An immigrant group in Jackson Heights is set to unveil a smartphone app that will benefit day laborers in the United States. With this new app, laborers will be able to rate employers such as Yelp or Uber and protect their wages.

This app was in development for about three years by immigrant workers who were constantly cheated by employers with regards to their wages. By using this app on their smartphones, workers will be empowered in their battle against wage theft.

Apart from rating their employers, this smartphone app can also help workers to take camera shots of job sites, help identify employers with histories of withholding wages, and determine the color and make of a car.

The app will also allow them to send instant alerts to their fellow workers.  To safeguard sensitive information and to arrange for the payment processes, the developer of the app is working with lawyers.

Wage theft is the illegal withholding of salaries and denial of essential benefits to workers by an employer or a company.

In a report that came out in Aug. 30, 2014, David Weil, Federal Labor Department Director for wage and hours division found out that wage theft is then increasing in the United States.

"We have a change in the structure of work that is then compounded by a falling level of what is viewed as acceptable in the workplace in terms of how you treat people and how you regard the law," stated Weil.
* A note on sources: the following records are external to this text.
# Machine-learning estimates for materials that may not exist

Crystal & Symmetry & System & Functional & Remark & Result \\
\hline
GaP$_{0.5625}$As$_{0.4375}$/ZnSe heterostructure, coherently strained to (001)-oriented GaAs & - & - & ML-HSE06 + spin-orbit coupling & this method failed a lab check & valence-band offset (GaAs$_{0.4375}$P$_{0.5625}$ minus ZnSe) 0.73 eV \\
orthorhombic Cs$_3$AsSe$_4$(301) surface & #62 & - & ML-r2SCAN meta-GGA & - & IP 4.17 eV \\
BiLiPtO6 & P-31c & - & ML-r2SCAN+U & without LO-TO splitting & highest Γ-point phonon frequency 653 cm^-1 \\
AuCu on top of BeTe (001) & - & - & ML-r2SCAN meta-GGA & - & energy per unit interface area 0.85 J/m^2 \\
ZrTe$_2$–1L α-In$_2$Se$_3$ (octahedral In down) interface & - & - & ML-r2SCAN+rVV10 & - & W$_{ad}$ (unrelaxed) 0.28 J/m^2 \\
AgMg(110) on YF3(010) (β-YF3 structure) & - & - & ML-r2SCAN+rVV10 with HSE06 band edges & - & n-type Schottky barrier 2.83 eV \\
orthorhombic Sr$_3$As$_4$ (110)/rhombohedral NiCl$_2$ (0001) & - & - & ML-r2SCAN+rVV10 with HSE06 band edges & - & valence-band offset (Sr$_3$As$_4$ minus NiCl$_2$) 2.68 eV \\
TiTe$_2$–1L GaTe interface & - & - & ML-r2SCAN+rVV10 & - & W$_{ad}$ (unrelaxed) 0.24 J/m^2 \\
rhombohedral ordered PbHf$_{0.25}$Ti$_{0.75}$O$_3$ & #146 & - & ML-r2SCAN meta-GGA & - & bulk modulus 89 GPa \\
hexagonal La$_3$FeAlSe$_7$ & #173 & - & ML-r2SCAN meta-GGA & - & conduction-band effective mass 7.6 mₑ \\
a-HfO$_2$–Ga$_2$O$_3$ (96.9 mol% HfO$_2$, 3.1 mol% Ga$_2$O$_3$) & - & - & ML-r2SCAN+rVV10 & a learned potential made the glass & ΔE$_f$ -3.65 eV atom⁻¹ \\
a-Pd$_{11}$Sb$_7$Se$_{82}$ (at.%) & - & - & ML-r2SCAN+D3 & a learned potential made the glass & formation energy E$_f$ -0.08 eV atom⁻¹ \\
In0.875Ga0.125As/In0.25Al0.75As0.75Sb0.25 on Al0.0625Ga0.9375Sb(001) & - & - & ML-HSE06 + spin-orbit coupling & this method failed a lab check & conduction-band offset (In$_{0.25}$Al$_{0.75}$As$_{0.75}$Sb$_{0.25}$ minus In$_{0.875}$Ga$_{0.125}$As) 0.99 eV \\
orthorhombic Cu$_3$SnO$_4$ & #31 & - & ML-r2SCAN+rVV10 & - & formation enthalpy -0.92 eV atom⁻¹ \\
InSb$_{0.25}$As$_{0.75}$/ZnTe heterostructure, coherently strained to (001)-oriented ZnTe & - & - & ML-HSE06 + spin-orbit coupling & this method failed a lab check & conduction-band offset (ZnTe minus InAs$_{0.75}$Sb$_{0.25}$) 1.50 eV \\
monoclinic LiSrScN$_2$(10$\bar{1}$) surface & #14 & - & ML-r2SCAN meta-GGA & - & E$_{surf}$ 1.03 J/m^2 \\
Al & - & lanthanum dissolved at low concentration & ML-r2SCAN meta-GGA & - & dissolution energy from the elemental solute 0.45 eV \\
GaP$_{0.0625}$As$_{0.9375}$/Sn$_{0.125}$Si$_{0.875}$ heterostructure, coherently strained to (001)-oriented Si & - & - & ML-HSE06 + spin-orbit coupling & this method failed a lab check & conduction-band offset (Si$_{0.875}$Sn$_{0.125}$ minus GaAs$_{0.9375}$P$_{0.0625}$) -0.43 eV \\
rhombohedral ordered Sr$_2$NI$_{0.8}$Cl$_{0.2}$ & #166 & - & ML-r2SCAN meta-GGA & - & conduction-band effective mass 0.64 mₑ \\
monoclinic IrAs$_2$ & #14 & - & ML-r2SCAN+rVV10 & - & bulk modulus 172 GPa \\
Ruddlesden-Popper Nd$_4$Ni$_3$O$_{10}$(010) surface & #14 & - & ML-r2SCAN meta-GGA & - & E$_{surf}$ 1.42 J/m^2 \\
orthorhombic Hf$_3$AlN (001)/trigonal SrMg$_2$As$_2$ (0001) junction & - & - & ML-r2SCAN+rVV10 & this method failed a lab check & work of separation (WoS) 1.50 J/m^2 \\
monoclinic AgRh$_5$Nb$_4$O$_{18}$ & #8 & - & ML-r2SCAN+rVV10 & - & estimated band gap 1.04 eV \\
Sc2AuSn2 & C2/m & - & ML-r2SCAN meta-GGA & - & plasma frequency ω$_p$ 2.74 eV \\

Weil's agency has discovered almost $1 billion representing illegally unpaid wages starting in 2010. Most of the victimized workers were immigrants. This condition apparently hasn't stopped, leading to the development of this new wage theft app.

The smartphone app was developed by Omar Trinidad, a Mexican immigrant worker and the lead organizer in the development of the app. He called the app "Jornalero" meaning day laborer in Spanish. Trinidad is planning to distribute the app to the 70 day laborer stops in the city.